Hacking Team Is Still Alive Thanks to a Mysterious Investor From Saudi Arabia
[Motherboard.vice] An investor from Saudi Arabia is apparently behind a company that bought a stake in the controversial spyware vendor.

The 2015 breach of spyware vendor Hacking Team seemed like it should have ended the company. Hacking Team was thoroughly owned, with its once-secret list of customers, internal emails, and spyware source code leaked online for anyone to see. But nearly three years later, the company trudges on, in large part thanks to a cash influx in 2016 from a mysterious investor who had been publicly unknown until now.

The hack hurt the company’s reputation and bottom line: Hacking Team lost customers, was struggling to make new ones, and several key employees left. Three years later—after the appearance of this new investor—the company appears to have stopped the bleeding. The company registered around $1 million in losses in 2015, but bounced back with around $600,000 in profits in 2016.

Motherboard has learned that this apparent recovery is in part thanks to the new investor, who appears to be from Saudi Arabia—and whose lawyer’s name matches that of a prominent Saudi attorney who regularly works for the Saudi Arabian government and facilitates deals between the government and international companies.

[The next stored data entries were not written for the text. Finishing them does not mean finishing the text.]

| Crystal | Space group | System | Theory | Remark | m_e* [m₀] | measured |
|---|---|---|---|---|---|---|
| tetragonal ordered AlAs0.5Sb0.5 | P-4m2 | (001) plane strained biaxially by +3%, remaining dimensions unchanged | revPBE | - | 0.07 | - |
| orthorhombic AgBiI4 | Imma | +1.5% [100]/[001] shear strain | r2SCAN | doubtful | 0.40 | - |
| monoclinic ordered AlP0.25As0.75 | Cm | (001) plane strained biaxially by -2.25%, remaining dimensions unchanged | GLLB-SC | - | 0.34 | - |
| trigonal Zn2PI | P3m1 | - | PBE+D3(BJ) | - | 0.18 | - |
| tetragonal Sn2AlTaO6 | P4/mmm | - | PBEsol | doubtful | 0.40 | - |
| Cs2S3 | Cmc21 | - | PW91 | - | 0.68 | - |
| orthorhombic ordered SnS0.5Se0.5 | Pmn2_1 | (010)-plane biaxial strain: -1.5% | rev-vdW-DF2 | doubtful | 0.23 | - |
| orthorhombic ScAgSe2 | P2_12_12_1 | - | r2SCAN | - | 1.47 | - |
| HfPtS2Se2 | - | sheet | PBEsol | - | 0.34 | - |
| CaIn2Se4 | Aem2 | - | r2SCAN | - | 0.24 | - |
| cubic SrTiO3 | Pm-3m | -1.5% uniaxial strain along [111] | rSCAN | - | 0.61 | SrTiO3 (Pm-3m): electron mass 1.5 mₑ (a cyclotron mass, at a low temperature, by quantum oscillations, on electron-doped single crystals) |
| GaIn3O6 | Pm | +1% uniaxial strain along [100] | PBEsol | - | 0.15 | - |
| HfZrSnS6 | P3m1 | - | rev-vdW-DF2 | - | 0.52 | - |
| Ga4TeSe2S | Cm | +1.2% biaxial strain in the (001) plane | rev-vdW-DF2 | - | 0.18 | - |
| TiO2-II | Pbcn | (100)-plane biaxial strain: -0.75% | PBE | doubtful | 2.08 | unstrained TiO2 (anatase, I41/amd): electron mass 1 m_e (single crystal) |
| ZrS2 | P21/c | +2.4% biaxial strain in the (001) plane, other dimensions held | PBEsol | - | 0.63 | - |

At the rev-vdW-DF2 with spin-orbit coupling level, multilayer MoS₂ (N = 4 layers) in AbA/BcB/CaC/AbA registry (sites lettered from the bottom, anions in capitals) (remark: not checked against measurements) shows a VBM at Γ relative to the vacuum level above of -5.623 eV, a layer 1 character of the valence-band maximum (bottom layer = 1) of 4 %, a layer 2 character of the valence-band maximum (bottom layer = 1) of 26 %, a layer 3 character of the valence-band maximum (bottom layer = 1) of 50 %, a layer 4 character of the valence-band maximum (bottom layer = 1) of 20 % and an energy of the conduction band bottom at 0.53 of the Γ-to-K line with the top-side vacuum level set to zero of -4.686 eV.

At the rev-vdW-DF2 with spin-orbit coupling level, untwisted double-layer WS₂ with staggered AbA BcB stacking order (sites lettered from the bottom, anions in capitals) (remark: not checked against measurements) shows a VBM at Γ relative to the vacuum level above of -5.576 eV, a layer 1 character of the valence-band maximum (bottom layer = 1) of 46 %, a layer 2 character of the valence-band maximum (bottom layer = 1) of 54 %, an energy of the conduction band bottom at 0.53 of the Γ-to-K line with the top-side vacuum level set to zero of -4.301 eV, a layer-projected weight of the conduction band minimum (CBM) on layer 1 from the bottom of 62 % and a layer-projected weight of the conduction band minimum (CBM) on layer 2 from the bottom of 38 %.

At the DFT (PBE) level, the Co-Ni-Al compound CoNiAl4 (R-3m) shows an E_f of -0.38 eV/atom.

At the PET-OMAD-S (machine-learned potential) level, Sb3GaPAs3 (Pmm2) shows an E_f of 0.00 eV/atom.

According to PET-OMat-S+D3(BJ) (machine-learned potential), the indium gallium aluminum phosphide InGa2Al3P6 (Pm) has an E_f of -0.45 eV/atom.

At the WC level, the hafnium niobium boride HfNbB4 (P6/mmm) shows an E_f of -0.97 eV/atom.

According to rev-vdW-DF2, the Mg-Pt-Ag-Ga compound MgPtAgGa (F-43m) has an E_f of -0.34 eV/atom.

According to PET-OMat-S (machine-learned potential), the copper gold antimonide CuAuSb (P4/nmm) has an E_f of 0.10 eV/atom.

According to DFT (PBEsol), TiMo2CrB4 (Amm2) (remark: doubtful: it includes the strain energy of another functional's geometry) has an E_f of -0.68 eV/atom.

At the PBE+U level, K2VSi2O7 (C2/c) shows an E_f of -2.80 eV/atom.

At the PET-OMAD-S (machine-learned potential) level, Cd6TeS2Se3 (C2) shows an E_f of -0.55 eV/atom.

At the DFT (PBE) level, wurtzite BeSe (P63mc) shows an E_f of -0.79 eV/atom.

According to DFT (PBE), the W-Ni compound W4Ni3 (Fmm2) has an E_f of 0.09 eV/atom.

According to PET-OMAD-S (machine-learned potential), Na2Mg2CS (Pmm2) has an E_f of -0.07 eV/atom.

At the DFT (PBE) level, the hafnium zirconium niobium nitride HfZrNb2N4 (P2/m) (remark: doubtful: it includes the strain energy of another functional's geometry) shows an E_f of -1.37 eV/atom.

According to rev-vdW-DF2, GeSi2C2Sn (P3m1) (remark: doubtful: it includes the strain energy of another functional's geometry) has an E_f of 0.43 eV/atom.

According to r2SCAN meta-GGA, TaNbAsP (Imm2) (remark: doubtful: it includes the strain energy of another functional's geometry) has an E_f of -0.88 eV/atom.

According to PET-OMat-S (machine-learned potential), the Au-Co-In compound AuCo4In3 (P-6m2) has an E_f of 0.37 eV/atom.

DFT results

Compound  Symmetry  System  Theory  Result
SrAl2S4 (strontium aluminum sulfide)  No. 66  at 300 K  r²SCAN  cubic forces at classical thermal displacements percent of harmonic 16; four phonon percent of heat carrying phonons scattering 9; tunnelling percent of conductivity 4
SrCrP2O7  P21/c  at 300 K  r2SCAN+U  cubic forces at classical thermal displacements percent of harmonic 13; four phonon percent of heat carrying phonons scattering 8; tunnelling percent of conductivity 17
La4YN5  I4  at 300 K  r²SCAN  cubic forces at classical thermal displacements percent of harmonic 14; four phonon percent of heat carrying phonons scattering 14; tunnelling percent of conductivity 16
AlGeSe3  No. 162  at 300 K  r2SCAN+rVV10  cubic forces at classical thermal displacements percent of harmonic 16; four phonon percent of heat carrying phonons scattering 4; tunnelling percent of conductivity 3
Ca6SeS5  No. 12  at 300 K  r²SCAN  cubic forces at classical thermal displacements percent of harmonic 17; four phonon percent of heat carrying phonons scattering 10
BaLa2PdO5  P4/mbm  at 600 K  r²SCAN  cubic forces at classical thermal displacements percent of harmonic 22; four phonon percent of heat carrying phonons scattering 21; tunnelling percent of conductivity 36
CaTi2O5 (calcium titanium oxide)  No. 55  at 300 K  r²SCAN  cubic forces at classical thermal displacements percent of harmonic 15; four phonon percent of heat carrying phonons scattering 9; tunnelling percent of conductivity 25
corundum-type In2O3  -  at 300 K  r²SCAN  cubic forces at classical thermal displacements percent of harmonic 16; four phonon percent of heat carrying phonons scattering 4; tunnelling percent of conductivity 2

First-principles data

| Formula | Symmetry | System | Method | Remark | Result | lab value |
|---|---|---|---|---|---|---|
| CuAu-ordered GaP$_{0.5}$As$_{0.5}$ | - | +2% biaxial strain in the (001) plane | DFT (PBEsol) | - | volume 21.8 Å³/atom | - |
| Ba2YZrO6 | C2/m | - | MACE-MPA-0 (machine-learned potential) | - | volume 16.4 Å³/atom | - |
| Hg$_{2}$SiSe$_{4}$ | No. 121 | - | DFT (PBEsol) | - | elastic constant C33 42.96 GPa; elastic constant C44 21.39 GPa; Poisson's ratio (Hill average) 0.303; longitudinal speed of sound in a polycrystal 2.733 km/s; transverse speed of sound in a polycrystal 1.454 km/s; elastic Debye temperature 160.7 K | - |
| PbHgSe$_{2}$ | No. 62 | - | PET-OMAD-S (machine-learned potential) | - | elastic Debye temperature 140.1 K | - |
| gamma-TeO$_{2}$ | - | - | mBJ | - | onset of strong absorption (10 per μm) 4.404 eV; reflectance at 589 nm 11.67 %; refractive index at 589 nm 2.038; extinction coefficient at 589 nm 0.000; refractive index at 193 nm 2.215; extinction coefficient at 193 nm 0.964 | TeO2 (amorphous): refractive index = 2.239 (at 486.1 nm, ellipsometry) |
| Ba2MgZnN | P4/mmm | - | SevenNet-l3i5 (machine-learned potential) | - | formation energy -0.31 eV/atom | - |
| C$_{16}$H$_{10}$HgN$_{4}$S$_{4}$ | No. 5 | -2.4% biaxial strain in the (001) plane, other dimensions held | rVV10 | doubtful | hole mass (harmonic mean over directions) 6.935 m_e | - |
| ordered Mg$_{0.5}$Cd$_{0.5}$Sn$_{2}$O$_{3}$ | No. 6 | -1% biaxial strain in the (001) plane | r²SCAN+D3(BJ) | - | volume 17.2 Å³/atom | - |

r2SCAN run on LaS2 (100) surface in No. 62, terminated by a half layer of S, with a half layer of S, LaS, LaS and S beneath, from the bulk band edges finished: ionization energy = 5.40 eV
HSE06 run on SrGd2O4 (001) surface in No. 62, O-terminated, with O and Sr beneath, from the bulk band edges finished: ionization energy = 6.21 eV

crystal, symmetry, case, theory, remark, energy of substitution [eV]
Y3ZnAl2, P4/mmm, "Ga on the Al site (GaAl), 1 of 8 replaced", BEEF-vdW, -, -0.3
ScFeGe, P4/nmm, "Pt on the Fe site (PtFe), 1 of 8 replaced", PBEsol, -, -1.0
Nb4C2SiGe, P-6m2, "P substituting for C, 1 in 8", PBEsol, -, 0.8
InGa3Al2As6, P1, "Ge substituting for As (site 6 of 6), 1 in 12", PBEsol, -, 1.5
W2MoAl, P42/mmc, "In on the Al site (InAl), 1 of 8 replaced", r²SCAN+SOC, doubtful: it includes the strain energy of another functional's geometry, 1.8
Ga5Al3P8, Cm, "Ge substituting for P (site 4 of 8), 1 in 16", PBEsol, -, 1.7
Sc2Ir3Rh3B4, P2/m, "Ru substituting for Ir (site 1 of 2), 1 in 6", LDA, doubtful: it includes the strain energy of another functional's geometry, 0.2
L12 Pt3Ag, Pm-3m, "Sn on the Ag site (SnAg), 1 of 8 replaced", AM05, doubtful: it includes the strain energy of another functional's geometry, -1.5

DFT results

Task: estimate the r2SCAN result for CrCuSi2Te6 (R3) (remark: doubtful: it includes the strain energy of another functional's geometry).
Answer: E_mix (ref. CrSiTe3 and CuSiTe3, both R-3) 15.48 meV/atom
Simulation summary

According to DFT (r2SCAN), V6Mo5Al (Immm) has a colour CIELAB (L*) of 82, a colour CIELAB (a*) of 1, a colour CIELAB (b*) of 2 and a colour CIELAB (C*) of 3.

Hacking Team sells hacking and surveillance technologies exclusively to government authorities. And it became infamous for selling its wares to authoritarian regimes such as Ethiopia, Sudan, Kazakhstan, and Bahrain, among others.
According to financial records obtained by Motherboard, a company based in Cyprus called Tablem Limited took control of 20 percent of the equity of Hacking Team as of 2016, equivalent to around 44,000 euros (about $55,000) of the company’s total nominal share value, which at the time was 223,572 euros (around $280,000). This investment came a few months after the damaging hack, when the 15-year-old company was hitting rock bottom and its enduring survival seemed unlikely.

WHO IS BEHIND TABLEM LIMITED?

The reason why Saudi investors, and by proxy, the Saudi Arabian government might have still been interested in Hacking Team’s surveillance technology even after the hack can be explained by the geopolitics of the region. The Saudi government is in the middle of a messy transition, and its rulers are worried about terrorism, Iran, and dissidents among their own citizens, giving them plenty of reason to seek surveillance tools.

Ever since the Arab Spring, the country’s ruling class has expanded its crackdown on freedom of expression, according to Amnesty International’s researcher May Romanos.

“What drives this crackdown is fear of dissent, fear of political opponents and fear of freedom of expression,” Romanos told me in a phone call, adding that Amnesty has heard reports of activists having their email accounts hacked.